St. James the Apostle, Fenelon Falls
(The following history was written in 2002; writer unknown)
Looking back over almost 190 years, we are grateful to the small group of Church of England settlers on Sturgeon and Cameron Lakes. For it was these devoted pioneers who, after clearing their own lands and erecting humble dwellings, looked to the task of providing a suitable place of worship for all concerned. Each gave as his fortune dictated, be it land, money or labour and a small log church was built on the hill above the present St. James.
Anne Langton’s letters in the book “A Gentlewoman in Upper Canada”, tell us of congregation meetings often in the Langton home at Blythe Farm on Sturgeon Lake. These were enjoyable occasions and often necessary because of weather and road conditions, even after the church was built.
In the beginning, not having funds to pay a resident clergyman, certain men or women took turns conducting services and, only occasionally, were able to have a journeying minister to officiate at baptisms, weddings and funerals. Later, with money subscribed by friends and relatives in Great Britain, they secured the services of an ordained man and regular worship became the custom.
The silver communion service was presented to the congregation in 1838 when the original log church was opened, and continues in use today.
No one can be sure whether the log church was destroyed by fire or whether it was decided to replace it, but, in any case, a second frame building appeared on the hill around 1852. The congregation walked or rode in buggies up a winding trail from Bond Street or used a flight of eighty steps, with three landings, erected to the east of the present church.
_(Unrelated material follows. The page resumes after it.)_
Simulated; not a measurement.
{"series": "Ta at the grain boundaries of Ir (fcc)", "what_changes": "the boundary", "about": "These values are gathered from the members' own records, and the series may have further members that aren't given here. A pair of members is compared in the methods that have both. The methods disagree on it if two put it in opposite orders, each by more than any stated margin, and it's otherwise too close to tell if one is within that margin. Signs are counted likewise. A percentage is null where the mean size is within the margin. Agreement between methods doesn't show that they're right.", "quantities": [{"quantity": "segregation energy, in eV: the guest's lowest form at the boundary less its lowest in the bulk, so negative where it's bound", "methods_and_checks": ["r²SCAN relaxations, from a learned potential's search, with the other methods as single points on those structures, scaled to their own lattices. They're at 0 K, with one guest in a small periodic cell. In our tests on 14 cases in metals, twice the area moved the lowest segregation energy by 0.04 eV on average (6% of the mean size, and at most 0.20 eV), and the change in the work of separation by 0.05 eV on average (5% of the mean size, and at most 0.39 eV). Harder searches on other potentials found a form over 0.05 eV lower, in the bulk or at the boundary, in none of 40 random cases, and on the faces in 1 of 40. This sort missed its lab check, of segregation energies in metals. Differences between guests' enthalpies in one metal were off by 0.43 eV, or 139% of their measured size. The median of three of our higher-energy boundaries stood for a polycrystal. Ours is the lowest site's energy at 0 K, while a measurement is made hot, and averages over many sites."], "members": [{"member": "Σ11 (113)[1-10] symmetric tilt boundary", "r²SCAN": -0.07, "PBEsol": -0.1, "RPBE": -0.08}, {"member": "Σ5 (210)[001] symmetric tilt boundary", "r²SCAN": -0.18, "PBEsol": -0.18, "RPBE": -0.16}], "agreement": {"margin": 0.05, "all methods": {"on_each_member's_sign": {"agree": 2, "disagree": 0}, "on_each_pair's_order": {"agree": 1, "disagree": 0}}, "PBEsol against r²SCAN": {"on_each_member's_sign": {"agree": 2, "disagree": 0}, "on_each_pair's_order": {"agree": 1, "disagree": 0}, "mean_difference": -0.015, "mean_absolute_difference_as_percent_of_the_mean_size": 12.0, "mean_absolute_difference_in_changes_between_members_as_percent_of_their_mean_size": 27.3}, "RPBE against r²SCAN": {"on_each_member's_sign": {"agree": 2, "disagree": 0}, "on_each_pair's_order": {"agree": 1, "disagree": 0}, "mean_difference": 0.005, "mean_absolute_difference_as_percent_of_the_mean_size": 12.0, "mean_absolute_difference_in_changes_between_members_as_percent_of_their_mean_size": 27.3}}}, {"quantity": "change in the ideal work of separation, in eV for each guest, when the boundary is parted into two free faces, with the guest in its lowest form on or just under either face", "methods_and_checks": ["r²SCAN relaxations, from a learned potential's search, with the other methods as single points on those structures, scaled to their own lattices. They're at 0 K, with one guest in a small periodic cell. In our tests on 14 cases in metals, twice the area moved the lowest segregation energy by 0.04 eV on average (6% of the mean size, and at most 0.20 eV), and the change in the work of separation by 0.05 eV on average (5% of the mean size, and at most 0.39 eV). Harder searches on other potentials found a form over 0.05 eV lower, in the bulk or at the boundary, in none of 40 random cases, and on the faces in 1 of 40. This sort passed its lab check, of the sign of a guest's effect on cohesion in metals. Most of those measurements are loose, and the size of the change is unchecked."], "members": [{"member": "Σ11 (113)[1-10] symmetric tilt boundary", "r²SCAN": 0.04, "PBEsol": 0.06, "RPBE": 0.04}, {"member": "Σ5 (210)[001] symmetric tilt boundary", "note": "In r²SCAN the parted cell without a guest has another form that is 0.09 J/m² lower, or 2% of the clean work of separation. So its faces are metastable, and the value of a guest that disturbs them is unsure by up to about 0.5 eV.", "r²SCAN": -0.13, "PBEsol": -0.13, "RPBE": -0.13}], "agreement": {"margin": 0.05, "all methods": {"on_each_member's_sign": {"agree": 1, "disagree": 0, "too_close_to_tell": 1}, "on_each_pair's_order": {"agree": 1, "disagree": 0}}, "PBEsol against r²SCAN": {"on_each_member's_sign": {"agree": 1, "disagree": 0, "too_close_to_tell": 1}, "on_each_pair's_order": {"agree": 1, "disagree": 0}, "mean_difference": 0.01, "mean_absolute_difference_as_percent_of_the_mean_size": 11.8, "mean_absolute_difference_in_changes_between_members_as_percent_of_their_mean_size": 11.8}, "RPBE against r²SCAN": {"on_each_member's_sign": {"agree": 1, "disagree": 0, "too_close_to_tell": 1}, "on_each_pair's_order": {"agree": 1, "disagree": 0}, "mean_difference": 0.0, "mean_absolute_difference_as_percent_of_the_mean_size": 0.0, "mean_absolute_difference_in_changes_between_members_as_percent_of_their_mean_size": 0.0}}}]}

This sufficed for almost fifty years when it was felt to be too strenuous a climb for some members and, although there was much controversy over the expense as well as the move, the third and present St. James was built during the summer and fall 1902, the services being held on December seventh. This church serves the Anglican community today.
In 2016, a renovation was completed to join the parish hall and sanctuary, making both fully accessible, more environmentally sustainable, and more welcoming to people of all abilities.
The parish rectory is next door; between it and the church, lies a community garden.